# Association rules

## Association rules

### Association rules

#### The data

We have a transaction dataset, $$D$$.

This includes transactions of items in $$I$$.

Any subset of $$I$$ is an itemset.

A subset of size $$k$$ is a $$k$$-itemset.

Transactions are a $$k$$-itemset with a unique id, tid.

The set of all transactions is $$T$$.

A tidset is a subset of $$T$$.

#### Forming a lattice

We have a total order on the items.

An itemset $$ab$$ is greater than $$a$$, for examplle.

The two points of the lattice are the nullset, and $$I$$.

#### Mappings

We have a mapping from $$I$$ to $$T$$ called $$t$$.

We have another mapping from $$T$$ to $$I$$ called $$i$$.

#### Frequency

We define the frequency of an itemset as the number of transactions it appears in.

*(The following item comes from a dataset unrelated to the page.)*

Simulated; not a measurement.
{"formula": "EuIrSn2", "space_group": "Cmcm", "property": "Mössbauer parameters", "of": {"nucleus": "119Sn"}, "method": {"name": "r²SCAN", "program": "dft", "known_error": "In our tests its isomer shifts missed 27 measured ones by 0.12 mm/s on average, and its splittings were typically a quarter off, and too large for tin(II)."}, "notes": ["The parameters are for atoms at rest. Velocities are for the γ ray of 23.87 keV. The splitting has the sign of eQVzz, for the excited level's tabulated quadrupole moment Q of −132 mb (Stone, IAEA, INDC(NDS)-0833, 2021).", "The hyperfine field rests on the calculated magnetic order, leaves out its orbital and dipolar parts, and isn't given as a value. At Sb in Pd₂MnSb it was 15% too large (Phys. Rev. C 13, OSTI 7362589).", "The isomer shift is against CaSnO₃ or SnO₂, from the density at the nucleus by a straight line that is fitted to the measured shifts of 27 sites. How well it ranks similar crystals hasn't been tested.", "Spin–orbit coupling is left out, which can move the gradients at and beside Eu, Ir and Sn. In our tests it moved some heavy elements' by next to nothing, and Bi's in Bi₂Se₃ by over half.", "The gradients are those of the magnetic state, whose order, uneven filling of the orbitals or slight distortion can give a site a gradient or an asymmetry that the structure's symmetry forbids.", "The remaining notes are on the crystal's structure and ground state.", "r²SCAN puts Eu's filled 4f levels too high, which narrows the gap of a compound of divalent Eu or closes it, and its volume can be 5% too small.", "r²SCAN can choose the wrong magnetic order in a metal."], "caution": "The crystal's structure or ground state is in some doubt; see the notes after the results.", "values": {"sites": {"Sn": {"isomer_shift_mm_per_s": 1.78, "quadrupole_splitting_mm_per_s": -1.19, "Vzz_1e21_V_per_m2": 14.2, "asymmetry": 0.31, "Vzz_axis": "along b", "contact_hyperfine_field_T": null}}}, "structure": {"cell": {"a": 4.382, "b": 11.238, "c": 7.523}, "sites": [["Eu", "4c", 0, 0.065, 0.25], ["Ir", "4c", 0, 0.7884, 0.25], ["Sn", "8f", 0, 0.3513, 0.0481]], "relaxed_in": "r²SCAN", "starting_structure": "a calculated one from the Materials Project"}, "ground_state": {"method": "r²SCAN", "program": "dft", "energy_above_hull_meV_per_atom": 0, "magnetic_order": "antiferromagnetic", "kind_of_order_is_decided_in_this_method": false}, "notes_on_the_results": {"notes": ["At Sn the calculation gives a contact hyperfine field of size 8.0 T.", "By Löwdin's projections, Sn's valence shell holds 1.32 s and 2.68 p electrons, of which the p orbital along the axis of Vzz holds 0.81 electrons, and the two across it 0.93 each on average. These counts move charge from anions to cations, so they compare only between sites with like neighbours, and to about 0.03 electron. In our tests an imbalance of under 0.2 electron followed the gradient poorly. In a few test crystals an s electron was worth about +3.6 mm/s of shift, and a p electron −0.4.", "The remaining notes are on the crystal's structure and ground state.", "The magnetic order is undecided, since the lowest states are too close to rank with confidence.", "Spin–orbit coupling takes the ground state's density of states at the Fermi level from 0.54 to 0.75 per eV per atom. So large a change may come from a sharp peak, and is then unreliable."]}, "run_times": {"this_property": ["r²SCAN single point with electric field gradients, 2 runs (16 atoms, spin-polarised): 40 s (240 k-points) and 62 s (480 k-points) on 16 vCPUs (AMD EPYC).", "r²SCAN single point (16 atoms, 270 k-points, spin-polarised): 33 s on 16 vCPUs (AMD EPYC).", "Together these used 36 vCPU-minutes."]}}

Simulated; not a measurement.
{"formula": "Cd(C2H6OS)2(SCN)2", "space_group": "P-1", "property": "effective masses", "method": {"name": "r²SCAN+rVV10 without spin–orbit coupling or phonons, as the bare bands' conductivity masses, averaged over each edge's carriers at 300 K", "program": "The DFT code and BoltzTraP2 26.3.1"}, "notes": ["A carrier's mass is the harmonic mean over directions.", "The distance to the next band is the least at one k-point, among the states within 0.1 eV of the edge.", "Coordinates of k are in the reciprocal axes of the conventional cell.", "The remaining notes are on the crystal's structure and ground state.", "The gap in r²SCAN+rVV10 is typically 20 to 30% too narrow, by our tests."], "caution": "Some of these results are doubtful; see the notes after them.", "values": {"electron_mass_mₑ": 3.4, "electron_masses_by_direction_mₑ": {"at 18° from a": 1.6, "at 13° from b": 8.2, "at 5° from the normal to the ab plane": 8.5}, "electron_density_of_states_mass_mₑ": 5.5, "effective_density_of_conduction_states_at_300_K_per_cm3": 3.2e+20, "conduction_bottom_at": "near k = (−0.01, 0.08, 0.32)", "distance_to_the_next_conduction_band_eV": 0.17, "hole_mass_mₑ": 4.4, "hole_masses_by_direction_mₑ": {"at 12° from the normal to the ab plane": 2.6, "at 19° from [110]": 5.2, "at 3° from [1−10]": 10}, "hole_density_of_states_mass_mₑ": 5.9, "effective_density_of_valence_states_at_300_K_per_cm3": 3.6e+20, "valence_top_at": "zone-boundary point k = (0, 0, 0.5)", "distance_to_the_next_valence_band_eV": 0.02}, "structure": {"cell": {"a": 5.837, "b": 7.786, "c": 8.081, "alpha": 112.37, "beta": 103.79, "gamma": 95.83}, "sites": [["N", "2i", 0.2532, 0.8104, 0.897], ["H", "2i", 0.0358, 0.7978, 0.5293], ["H", "2i", 0.1573, 0.435, 0.5891], ["H", "2i", 0.1198, 0.6043, 0.3608], ["H", "2i", 0.3203, 0.0752, 0.5406], ["H", "2i", 0.5257, 0.3003, 0.6869], ["H", "2i", 0.51, 0.1205, 0.772], ["Cd", "1a", 0, 0, 0], ["C", "2i", 0.0281, 0.332, 0.6006], ["C", "2i", 0.4078, 0.1806, 0.6843], ["C", "2i", 0.4116, 0.7742, 0.8327], ["O", "2i", -0.0069, 0.8984, 0.2345], ["S", "2i", 0.181, 0.2736, 0.7857], ["S", "2i", 0.3739, 0.284, 0.2615]], "relaxed_in": "r²SCAN+rVV10", "starting_structure": "a measured one from the Crystallography Open Database"}, "ground_state": {"method": "r²SCAN+rVV10", "program": "dft", "energy_above_hull_meV_per_atom": 238, "magnetic_order": "none"}, "notes_on_the_results": {"notes": ["The conduction band comes within 0.02 eV of its bottom at the zone-boundary point k = (0, 0, 0.5) too.", "The remaining notes are on the crystal's structure and ground state.", "Its volume ends 6% smaller than in the measured structure from which it began. The calculation leaves out thermal and zero-point expansion."], "on_the_method": {"known_error": "We have no test on bands as narrow as its electrons' and holes', whose masses depend strongly on the functional, and whose real carriers often hop as small polarons."}}, "run_times": {"this_property": ["r²SCAN+rVV10 single point with band energies, 6 runs (27 atoms, 36 k-points): from 6 s (bands at 1 k-point) to 17 s (bands at 320 k-points) on 16 vCPUs (AMD EPYC), summing to 81 s.", "BoltzTraP2, band interpolation and Boltzmann transport (27 atoms, 6 bands, 620 irreducible k-points): 7 s on 4 vCPUs (Intel Xeon).", "Together these used 22 vCPU-minutes."]}}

We can write the frequency of $$A$$ as $$\sum A$$.

### Strong rules

#### Strong rules

We use frequent patterns to generate strong rules, $$R$$.

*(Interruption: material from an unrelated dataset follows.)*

0.4957, 0.7206], ["O", 0.1881, 0.9123, 0.6368], ["Si", 0.6785, 0.7398, 0.8013], ["O", 0.6103, 0.8552, 0.8653], ["O", 0.3264, 0.49, 0.9217], ["Si", 0.9664, 0.8267, 0.896], ["O", 0.9834, 0.1811, 0.9096], ["O", 0.6808, 0.3515, 0.6366], ["O", 0.136, 0.2115, 0.8606], ["O", 0.3215, 0.6587, 0.6343], ["Si", 0.457, 0.8128, 0.6487], ["O", 0.6175, 0.0163, 0.969], ["Si", 0.582, 0.8837, 0.8977], ["O", 0.115, 0.2869, 0.9593], ["Si", 0.9606, 0.9368, 0.6647], ["O", 0.5054, 0.5477, 0.7342], ["O", 0.7303, 0.8899, 0.8164], ["O", 0.4854, 0.8674, 0.8154], ["O", 0.2048, 0.6479, 0.9207], ["O", 0.1175, 0.069, 0.6653], ["O", 0.9016, 0.9122, 0.6325], ["Si", 0.7103, 0.3831, 0.6691], ["O", 0.5769, 0.3109, 0.6893], ["Si", 0.8081, 0.1875, 0.8157], ["O", 0.6914, 0.04, 0.6876], ["O", 0.0676, 0.6762, 0.7671], ["Si", 0.4543, 0.0773, 0.8847], ["O", 0.68, 0.0889, 0.8368], ["O", 0.0069, 0.2041, 0.7636], ["O", 0.0097, 0.6626, 0.8225], ["Si", 0.411, 0.3855, 0.7418], ["O", 0.4496, 0.7337, 0.7624], ["O", 0.1788, 0.8167, 0.9595], ["Si", 0.1025, 0.1567, 0.8934], ["O", 0.3218, 0.1616, 0.8206], ["O", 0.395, 0.7955, 0.6809], ["Si", 0.3404, 0.637, 0.9307], ["Si", 0.6247, 0.923, 0.8344], ["O", 0.9478, 0.6602, 0.6307], ["O", 0.04, 0.746, 0.9104], ["Si", 0.8251, 0.1674, 0.6711], ["Si", 0.1903, 0.4993, 0.6479], ["O", 0.78, 0.4567, 0.9151], ["O", 0.962, 0.2463, 0.6933], ["O", 0.0446, 0.4819, 0.6373], ["O", 0.7373, 0.3326, 0.9658], ["O", 0.2821, 0.1153, 0.9608], ["Si", 0.1026, 0.5834, 0.7456], ["O", 0.3621, 0.3967, 0.9704], ["O", 0.7814, 0.5251, 0.8498], ["O", 0.4656, 0.949, 0.6349], ["O", 0.4906, 0.3333, 0.7638], ["O", 0.5206, 0.1409, 0.9471], ["Si", 0.2526, 0.0565, 0.6547], ["Si", 0.4303, 0.1642, 0.7641], ["O", 0.3383, 0.0635, 0.6836], ["O", 0.7637, 0.5834, 0.9637],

An example of a strong rule is $$a\rightarrow b$$.

We can look at this by comparing the support of $$a$$ to $$a\land b$$.

$$supp(A\rightarrow B)=P(A\land B)$$

$$conf(A\rightarrow B)=P(B|A)$$

$$conf(A\rightarrow B)=\dfrac{P(A\land B)}{P(A)}$$

### Support

#### Support

We define the support of an itemset as the proportion of transactions which contain the itemset.

$$supp(A)=\dfrac{\sum A }{n}$$.

We can also consider this as:

$$supp(A)=P(A)$$

### Frequent patterns

#### Frequent patterns

A frequent itemset is one where the support is above a minimum.

We know that if an itemset is frequent, then all its subsets are also frequent.

We look for frequent patterns, $$F$$, between the items $$I$$.

An example of a frequent pattern is $$\{a,b\}$$.

### Confidence

#### Confidence

The confidence of a frequent pattern is defined as:

$$conf (A\rightarrow B)=\dfrac{supp(A\land B)}{supp(A)}$$

### Finding strong rules using the Apriori algorithm

#### Finding frequent patterns

We can use search algorithms to find frequent patterns. Starting at the empty set.

#### Apriori algorithm

Breadth first search to generate candidate set of itemsets with support above some value.

Start with a $$1$$-itemset, and increase $$k$$ once done.

Once we have found a frequent pattern, we can immediately identify other frequent patterns associated with it.

We can do this by looking at confidence, not support.

### Interest

#### Interest

An alternative measure for finding rules is to use interest.

$$Interest(A\rightarrow B)=\dfrac{P(A\land B)}{P(A)P(B)}$$

$$Interest(A\rightarrow B)=\dfrac{supp(A\land B)}{P(supp(A))P(supp(B))}$$

If this is $$1$$, then they are independent.

If this is greater than $$1$$, they are positively dependent.

If this is less than $$1$$, they are negatively dependent.

### Quantitative association rules

#### Quantitative association rules

The search space is infinite in size. For example continuous age.